The “sedimentation” of these contentious debates into present day conflicts in places such as Iraq and Syria started with a Roman invention, bellum civile, or “a war against fellow citizens.” The term was inherently contradictory from the beginning, Armitage said, because wars had until then been defined in terms of conflicts with foreigners.

Law professor Anna Su introduced Armitage as “one of the world’s leading scholars working at the intersection of intellectual and international history,” and the lecture drew on his forthcoming book, Civil War: A History in Ideas.

Armitage said the first attempt to create legal definitions of civil war occurred during the 1860s in the U.S. during the conflict between Northern and Southern states.

The task fell to Prussian-born lawyer Francis Lieber, who was enlisted to codify the definitions and laws that would distinguish civil war from related concepts like rebellion and insurrection.

In the background were the problematic Roman concepts and the writings of scholars such as Swiss jurist Emer de Vattel, who argued in his influential 1758 work, Le Droit des gens, that international intervention into a divided society was sometimes justified.

International meddling in the U.S. Civil War was something the South wanted but U.S. President Abraham Lincoln was determined to discourage. He was backed by the likes of Mill, who argued the ongoing war was really a crusade for four million enslaved people who had not consented to Southern secession.

The Lieber Code of April 24, 1863, was issued by Lincoln as instructions to the Union army concerning the use of martial law, military jurisdiction, and the treatment of spies, deserters and prisoners of war.

By Lieber’s reckoning, the U.S. Civil War was in fact a rebellion, said Armitage.

“It was a war of international public opinion, if anything else,” he said in response to a question from law professor Mohammad Fadel about why the South preferred the conflict be seen as an international war.

On the other hand, the Union sought to use the Lieber Code to combat the idea it was an international war, and argue that it was instead an illegitimate form of warfare, said Armitage.

The Lieber Code was used selectively, however. Violence continued in the South for decades after war “as if this attempt at codification never took place,” he said when asked by law professor Larissa Katz if the code had created a viable exit strategy.

Indeed, both Lieber and Lincoln referred to the conflict interchangeably as both a “rebellion” and “civil war” in public and in private, “making a mockery of the lawyer’s anxious efforts at precision” in drafting the code.
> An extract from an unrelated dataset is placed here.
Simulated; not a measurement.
{"formula": "CdV2O6", "space_group": "C2/m", "property": "dielectric response", "method": {"name": "r²SCAN perturbation theory, at 0 K", "program": "dft", "known_error": "In our tests against measurements, in r²SCAN, electronic permittivities under 5, in transition metals' compounds, were typically 10% off (4 crystals), and static ones under 20 were 4% off (85, mostly measured at room temperature)."}, "notes": ["The indices and the reflectance, at normal incidence, hold well below the gap and above the vibrations, and the polarisability is by Clausius and Mossotti's relation. A single permittivity is a mean over directions, and the single index and the reflectance follow from the mean electronic permittivity. The principal indices are listed lowest first, and the birefringence is their spread.", "Tensors have x along a and y in the plane of a and b, and a Born tensor is that of the atom at its site's listed position, with a row for each direction of the field. An element's sites are numbered in the structure's order.", "The listed frequencies are harmonic, at Γ and transverse, with each degenerate set given once. Stability away from Γ wasn't calculated.", "The remaining notes are on the crystal's structure and ground state.", "In our tests on thirteen oxides of pentavalent V, the gap in r²SCAN was from 13% narrower than the measured one to 30% wider, and more often wider."], "structure": {"cell": {"a": 9.895, "b": 3.593, "c": 7.074, "beta": 102.87}, "sites": [["Cd", "2a", 0, 0, 0], ["V", "4i", 0.2346, 0, 0.674], ["O", "4i", 0.0844, 0, 0.7325], ["O", "4i", 0.2477, 0, 0.3963], ["O", "4i", 0.3605, 0, 0.8777]], "relaxed_in": "r²SCAN", "starting_structure": "a calculated one from the Materials Project"}, "values": {"static_permittivity": 11.8, "electronic_permittivity": 4.34, "ionic_permittivity": 7.44, "refractive_index": 2.08, "principal_refractive_indices": [1.989, 2.062, 2.197], "birefringence": 0.208, "reflectance_below_the_gap": 0.124, "electronic_polarisability_Å3_per_formula_unit": 15.4, "static_permittivity_tensor": [[8.8, 0, 0.99], [0, 17.3, 0], [0.99, 0, 9.21]], "electronic_permittivity_tensor": [[3.97, 0, 0.07], [0, 4.83, 0], [0.07, 0, 4.24]], "born_charges_e": [{"site": "Cd", "mean": 2.84, "tensor": [[3.1, 0, -0.64], [0, 2.45, 0], [0.5, 0, 2.97]]}, {"site": "V", "mean": 4.51, "tensor": [[3.63, 0, 0.6], [0, 6.0, 0], [-0.15, 0, 3.91]]}, {"site": "O1", "mean": -1.54, "tensor": [[-2.86, 0, 0.84], [0, -0.81, 0], [0.86, 0, -0.96]]}, {"site": "O2", "mean": -2.47, "tensor": [[-0.52, 0, 0.22], [0, -4.9, 0], [0.53, 0, -1.97]]}, {"site": "O3", "mean": -1.92, "tensor": [[-1.8, 0, -1.34], [0, -1.51, 0], [-1.49, 0, -2.47]]}], "infrared_active_frequencies_cm-1": [110, 127, 141, 226, 252, 328, 350, 395, 510, 583, 819, 946], "permittivity_that_each_adds": [0.0, 0.66, 1.31, 0.29, 1.14, 1.39, 0.05, 0.0, 1.63, 0.33, 0.39, 0.24], "other_optical_frequencies_cm-1": [102, 165, 173, 255, 256, 295, 317, 431, 548, 752, 843, 984], "highest_polar_longitudinal_frequency_cm-1": 1038}, "ground_state": {"method": "r²SCAN", "program": "dft", "energy_above_hull_meV_per_atom": 0, "magnetic_order": "none"}, "notes_on_the_results": {"notes": ["Of the 7.44 that the ions add to the mean permittivity, 1.63 comes from the vibration at 510 cm⁻¹ (kinetic energy 88% O and 11% V), 1.39 from that at 328 cm⁻¹ (89% O) and 1.31 from that at 141 cm⁻¹ (62% Cd, 24% O and 14% V). The lowest vibration that adds 0.1 or more is at 127 cm⁻¹ (56% O, 33% Cd and 11% V), and adds 0.66. The polar vibrations' mean frequency, weighted by what each adds and taken over inverse squares, is 221 cm⁻¹.", "The lowest optical vibration's kinetic energy is 66% O and 34% V, and the highest one's 80% O and 20% V.", "The structure's symmetry forbids piezoelectricity."]}, "run_times": {"this_property": ["r²SCAN DFPT Γ-point phonons, permittivity and Born charges with their ground state (9 atoms, 120 k-points, further k-points of its own for the field's response): 27 s on 16 vCPUs (Intel Xeon)."]}}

“No question, it was a matter of expediency,” said Armitage, responding to questions from law professor David Dyzenhaus and the dean, Edward Iacobucciabout the pros and cons for the combatants of legally defining the U.S. Civil War.

But the Lieber Code also set the foundation for both The Hague Conventions and Geneva Protocol, international treaties in the late 19th and early 20th century outlining the rules of war.
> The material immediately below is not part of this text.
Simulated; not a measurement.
{"formula": "CaCrC", "space_group": "P4/nmm", "property": "magnetic ground state among collinear orders", "method": {"name": "r²SCAN+rVV10", "program": "dft", "known_error": "On metals of V to Ni other than oxides and halides in our tests, it told rightly whether a magnet has a net moment or is an antiferromagnet in 82 of 96, made strong magnets' net moments 14% too large on average, and gave moments to 13 of 22 that have no magnetic order. Its competing phases and elements may have used any of our builds. Put on one zero, their energies agreed within 0.13 meV per atom in nine of ten, but about one magnetic run in fifty ended in another state."}, "notes": ["The moments are spins alone, and a site's is that within a sphere whose radius is about 0.4 of its atom's shortest bond.", "r²SCAN puts the magnetic metals Cr, Fe and Co too low in energy beside many of their compounds, so one that has been made can seem unstable, most of all where that element is among its competing phases.", "Plain r²SCAN's moments in the antiferromagnetic metals that we tested were about right where the measured ones are large, but 1 to 2 μB too high where those are about 2 μB or less. Plain r²SCAN also gives moments, small or large, to many metals that have no magnetic order."], "caution": "Some of these results are doubtful; see the notes after them.", "structure": {"origin_choice": 2, "cell": {"a": 3.35, "c": 8.635}, "sites": [["Ca", "2c", 0.25, 0.25, 0.2967], ["Cr", "2a", 0.75, 0.25, 0], ["C", "2c", 0.25, 0.25, 0.8607]], "relaxed_in": "r²SCAN+rVV10", "starting_structure": "a calculated one from the Alexandria database"}, "values": {"magnetic_order": "antiferromagnetic", "kind_of_order_is_decided_in_this_method": true, "net_moment_μB_per_formula_unit": 0.0, "site_moments_μB": {"Cr": [0.99, -0.99]}, "list_of_orders": [{"order": "the ground state's order (spins opposed in all of the Cr–Cr pairs at 2.37 Å and all at 8.56 Å)", "energy_meV_per_magnetic_atom": -48}, {"order": "spins opposed in all of the Cr–Cr pairs at 2.37 Å and half at 8.56 Å", "energy_meV_per_magnetic_atom": -45}, {"order": "spins opposed in all of the Cr–Cr pairs at 2.37 Å and none at 8.56 Å", "energy_meV_per_magnetic_atom": -43}, {"order": "spins opposed in none of the Cr–Cr pairs at 2.37 Å and all at 8.56 Å (0.5 μB on Cr)", "energy_meV_per_magnetic_atom": -5.3}, {"order": "parallel spins (0.5 μB on Cr)", "energy_meV_per_magnetic_atom": 0}]}, "ground_state": {"method": "r²SCAN+rVV10", "program": "dft", "energy_above_hull_meV_per_atom": 125}, "notes_on_the_results": {"notes": ["By their coarse meshes of k-points, the list's energies can be several meV off.", "Spins are opposed in all of the Cr–Cr pairs at 2.37 Å and in none at 3.35 Å.", "This is the lowest state found from 18 collinear starts. The list's distances and energies, per Cr, are from rougher runs with fewer k-points, on the structure relaxed from parallel spins. With the two compared states relaxed and with the full k-points, this state lies 48 meV per Cr below parallel spins. The list leaves out further states, from +0.2 up."]}}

It also continued to be referenced by the U.S. Army’s law of war manual well into the 20th century.

“So whatever its contested origins and whatever the larger debate around it,” said Armitage, “the Lieber Code remained tremendously influential in setting the boundaries of later discussions, and some of the very foundations on which that discussion continues.”

Law student Misha Boutilier asked Armitage about Syrian President Bashar al-Assad’s attempt to label his country’s conflict as a counter-terrorism operation instead of a civil war, with the idea this would not only prohibit foreign states from intervening but imply they had a duty to assist the government.

“It’s a good example of how new conceptions get layered into these contentious arguments after 9/11, which creates the idea of a global civil war on terror for the last decade or so, but which has antecedents going back to the First World War,” Armitage responded.

And while it may never be possible to define civil war, because it is politically contentious and heavily freighted with history, “at least being aware of where it comes from, what its consequences are and how these different concepts articulate with each other, is one way of pushing the issue forward.”